Oil slides 5% on Iran deal optimism ahead of Warsh's first FOMC meeting
In brief
- WTI crude fell 5% to $80/barrel this week on US-Iran agreement optimism
- Strait of Hormuz normalization could increase global oil and LNG supply by 20%
- Lower oil prices reduce inflation fears and boost risk asset appetite including crypto
- Fed Chair Kevin Warsh holds first FOMC meeting June 17-18 with 97% expecting no rate change
- Diplomatic progress sustainability remains key uncertainty for sustained oil supply increases
Geopolitical risk unwind
West Texas Intermediate crude fell approximately 5% to around $80 per barrel this week, dragged lower by growing optimism that a preliminary US-Iran agreement could normalize oil flows through the Strait of Hormuz. The waterway is responsible for roughly 20% of global oil and LNG supply.

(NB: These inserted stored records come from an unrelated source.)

[PBE0-D3(BJ)//ωB97X-D3(BJ)] process e⁻ + BF₂(OH₂) → BF(OH₂)⁻ + F (DEA, gas phase, product anion as loosely associated fragments) (remark: not checked against measurements): thermochemical threshold energy at 0 K = 2.72 eV
[B3LYP-D4/C-PCM] first transition state for Ga-O bond cleavage by F⁻ in the Ga₂O₃ cluster model Ga(OH)F(H₂O)-OGa(OH)₂(H₂O) in water, 3 further explicit waters, etchant at 1 mol/L, a path on which the metal first binds the new group; at this point: Ga-F forms and H transfer: Ga-O distance (bond to the leaving group) = 1.919 Å, magnitude of the imaginary frequency = 58 cm-1, Ga-F distance (forming bond) = 2.782 Å, angle between the forming bond and the bond to the leaving group = 78 degrees
[DFT-PBEsol] SrTiO₃ [Pm3̄m, #221], cubic perovskite lattice, sheared along [001] on the (110) plane, other strains unconstrained (remark: in r2SCAN the structure is unstable, or nearly so, even before it's strained): true shear stress (at 42% shear strain) = 38.3 GPa, true shear stress (at 45.5% shear strain) = 38.5 GPa, true shear stress (at 49% shear strain) = 37.8 GPa, true shear stress (at 52.5% shear strain) = 36.6 GPa
[DFT (r2SCAN)] amorphous indium gallium zinc oxide with an atomic ratio of In:Ga:Zn = 3:1:2, In atom (with a share of the trapped electrons; neighbours O at 2.15, 2.22 and 2.49 Å; nearest metal Zn at 2.96 Å; 3.93 Å from the defect) at interstitial H (charge -1; as a hydroxyl; nearest metals Zn at 2.4 Å, Zn at 2.4 Å, Zn at 2.6 Å, In at 2.6 Å and In at 2.7 Å) (remark: a learned potential made the glass; it may ionize in a larger cell; metals trap two of the electrons, and in HSE06 such forms are almost never as stable as charge +1): gain of s electrons in the atom's sphere (relative to the same atom without the defect) = 0.31
[harmonic free energies on rev-vdW-DF2] layer of NO adsorbed on the molybdenum/silicon-terminated (110) face of tetragonal-phase MoSi₂, surface cell area 1.25 nm² (remark: not checked against measurements; rough, and ignores reactions): equilibrium coverage (200 °C, under 10 Pa of NO) = 8.0 per nm², equilibrium coverage (300 °C, under 10 Pa of NO) = 8.0 per nm², equilibrium coverage (400 °C, under 10 Pa of NO) = 8.0 per nm²
[r2SCAN-D4//ωB97X-D3(BJ)] gas-phase ion-pair formation e⁻ + CuCp(CO) → CuCp⁻ + CO⁺ + e⁻ (remark: not checked against measurements; a structure keeps a stray imaginary mode): thermochemical threshold energy at 0 K = 15.39 eV
[r2SCAN+rVV10//rev-vdW-DF2] the reaction Ta(CH3)Cl* → Ta(CH3)* + Cl* on Al-terminated Al3Ta(110) (remark: this method puts whole depositions too far uphill): reaction energy (each species adsorbed separately) = 0.76 eV
[DFT (r2SCAN)] amorphous Ga₂O₃, Ga atom (bonded to 4 O; 3.20 Å from the defect) at interstitial H (charge -1; as a hydroxyl; nearest metals Ga at 2.4 Å, Ga at 2.4 Å, Ga at 2.5 Å, Ga at 2.8 Å and Ga at 3.2 Å) (remark: not checked against measurements; a learned potential made the glass; metals trap two of the electrons, and in HSE06 such forms are almost never as stable as charge +1; includes a lasting rearrangement of the glass; without the cell's charged background, about 0.2 eV higher per unit of positive charge; with the core hole its sign may differ): initial-state Ga 1s binding-energy shift (relative to its element's mean in the defect-free film) = 0.28 eV, initial-state Ga 1s binding-energy shift (relative to the same atom without the defect) = 0.04 eV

Simulation summary

formula, symmetry, case, functional, cell volume per atom [Å^3/atom], experiment
Ge2 Li4 N6 Sr3, "C2/m, #12", -, DFT-PBEsol, 12.7, volume 12.94 Å³/atom (diffraction)
gamma′-TaCo₃, -, +1.5% biaxial strain parallel to (001), rev-vdW-DF2, 11.9, unstrained TaCo3 (Pm-3m): volume 12.36 Å³/atom (diffraction)
C2 Li1 Lu1 O6, "R-3, #148", +0.8% strain applied along the [0001] axis, r2SCAN+D4, 10.4, -
thallium gallium sulfide TlGaS₂, "I4/mcm, #140", -, DFT-PBEsol, 24.2, -
cubic perovskite CsYbCl₃, -, -, DFT-r2SCAN, 31.7, -
Cu2InAlS2Se2, P1, -, rev-vdW-DF2, 21.8, -
As1 B1 In1 N1, "R3m, #160", -, MACE-MPA-0 (machine-learned potential), 15.4, -
Br1 Ga1 O4 Sb2, "P4/mmm, #123", -, r2SCAN+D4, 14.7, -
Cd3 S2 Te1, "I-4m2, #119", -, DFT-PBEsol, 27.7, -
TaNi₂Al₃ intermetallic, "P4/mmm, #123", -, SevenNet-0 (machine-learned potential), 13.6, -
LaPtSn intermetallic, "P-6m2, #187", -1.2% biaxial strain parallel to (11-20), DFT-PBEsol, 23.8, unstrained LaPtSn (Pnma): volume 23.63 Å³/atom (diffraction)
InTi₃Ag₂ intermetallic, "P4/mmm, #123", -, DFT-r2SCAN, 17.8, -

Computed values

Crystal & Symmetry & System & Method & Remark & Result \\
\hline
Pb3Sb2O8 & C2/m & +3% biaxial strain in the (001) plane & r2SCAN+rVV10 & - & harmonic mean of the directional hole effective masses 1.432 m0; energy difference ΔE with respect to the unstrained lattice 5.966 meV per atom; avg. in-plane stress (+ = tension) 2.105 GPa \\
Na2H11PO8 & Pmn21 & -1.5% uniaxial strain along [100] & PET-OMat-S+D3(BJ) (machine-learned potential) & - & min. optical phonon freq. at Γ (imag. as negative) 59.05 1/cm \\
Sn3Pb3Se4Te2 & C2/m & +4.5% shear strain between [010] and [001] & SOGGA & - & energy difference ΔE with respect to the unstrained lattice 2.804 meV per atom; shear stress 0.693 GPa \\
CdPbSTe & R3m & at 1.5 GPa & DFT (r2SCAN) & - & volume per atom 26.6 Å3/atom \\
La3Cu2Zn4 intermetallic & C2/m & - & hybrid DFT (HSE06) & - & volume per atom 22.4 Å3/atom \\
Au4Ag2In3 & C2/m & - & TM & doubtful: it relaxed to a cell whose proportions differ from the given one's by over 8% & mean density of states in a window of roughly ±0.2 eV centred on E_F 0.299 states/eV per atom \\
LiCrS2 & P-3m1 & - & DFT (PBEsol) & not the ground state & total magnetic moment per atom 0.75 μ_B/atom \\
MgLi2SiS4 & I-42m & - & r2SCAN-L & - & harmonic mean of the directional hole effective masses 1.555 m0 \\
NbFeIrNi intermetallic & Pmmm & -1.5% biaxial strain in the (001) plane & TPSS & - & mean density of states in a window of roughly ±0.2 eV centred on E_F 0.485 states/eV per atom; avg. Fermi velocity v_F 4.221 10⁵ m/s; spin polarisation near the Fermi level -51.60 %; largest local magnetic moment (spin contribution) 1.916 μ_B \\
tin niobium nitride Sn3NbN & Pm-3m & - & hybrid DFT (HSE06) & - & mean density of states in a window of roughly ±0.2 eV centred on E_F 0.440 states/eV per atom \\
titanium indium nitride Ti6In2N & P-3m1 & - & SOGGA & - & enthalpy of formation -0.66 eV atom⁻¹ \\
strontium cadmium arsenide SrCd2As2 & P-3m1 & +1.6% uniaxial strain along [0001], other dimensions held & HSE06@PBE & - & computed min. direct gap 0.717 eV \\
Ti2Nb2B3 & R-3m & - & OFR2 & - & mean density of states in a window of roughly ±0.2 eV centred on E_F 0.861 states/eV per atom \\
calcium tin oxide Ca2SnO4 & Pbam & -1.5% biaxial strain in the (010) plane & DFT (PBEsol) & - & energy difference ΔE with respect to the unstrained lattice 4.460 meV per atom; avg. in-plane stress (+ = tension) -3.484 GPa \\
La4Al3In intermetallic & C2/m & - & hybrid DFT (HSE06) & - & mean density of states in a window of roughly ±0.2 eV centred on E_F 0.403 states/eV per atom; VRH shear modulus G 35.63 GPa; E_Hill 87.79 GPa; Poisson's ratio (Voigt–Reuss–Hill average) 0.232; longitudinal sound velocity v_l (polycrystalline) 4.247 km/s; polycrystalline shear wave velocity 2.508 km/s \\
Al3GaP3As & R3m & - & DFT (PBEsol) & - & CBM effective mass 0.33 m0 \\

The scale of the move matters. Oil prices had previously been pushed well above the $110 to $120 range due to escalating conflict concerns. That means the roughly $30-$40 per barrel decline from recent peaks represents a massive unwind of geopolitical risk premium.
"Diplomatic progress between Washington and Tehran is replacing fear with something markets hadn't felt in a while: cautious optimism." — Crypto Briefing
Inflation, rates, and risk appetite
Lower oil prices reduce inflation fears. Reduced inflation fears lower the probability of rate hikes. Lower rate hike probability increases appetite for risk assets.
That matters for crypto. Bitcoin and broader digital assets have historically responded to shifts in macroeconomic sentiment, particularly involving inflation expectations and liquidity conditions. The timing is notable: Kevin Warsh, the newly installed Federal Reserve Chair, is set to preside over his first Federal Open Market Committee meeting on June 17-18, 2026. Approximately 97% of traders are pricing in no rate change at that meeting.
The uncertainty ahead
Don't assume the trend holds. The key variable to watch is whether the US-Iran diplomatic progress translates into actual, sustained increases in oil supply. If negotiations stall or collapse, crude could snap back toward triple digits.
Until that clarity arrives, markets are pricing in the softer scenario: lower energy costs, lower inflation expectations, and higher risk appetite. It's a macro tailwind for growth assets. But it rests on a diplomatic outcome that remains fragile.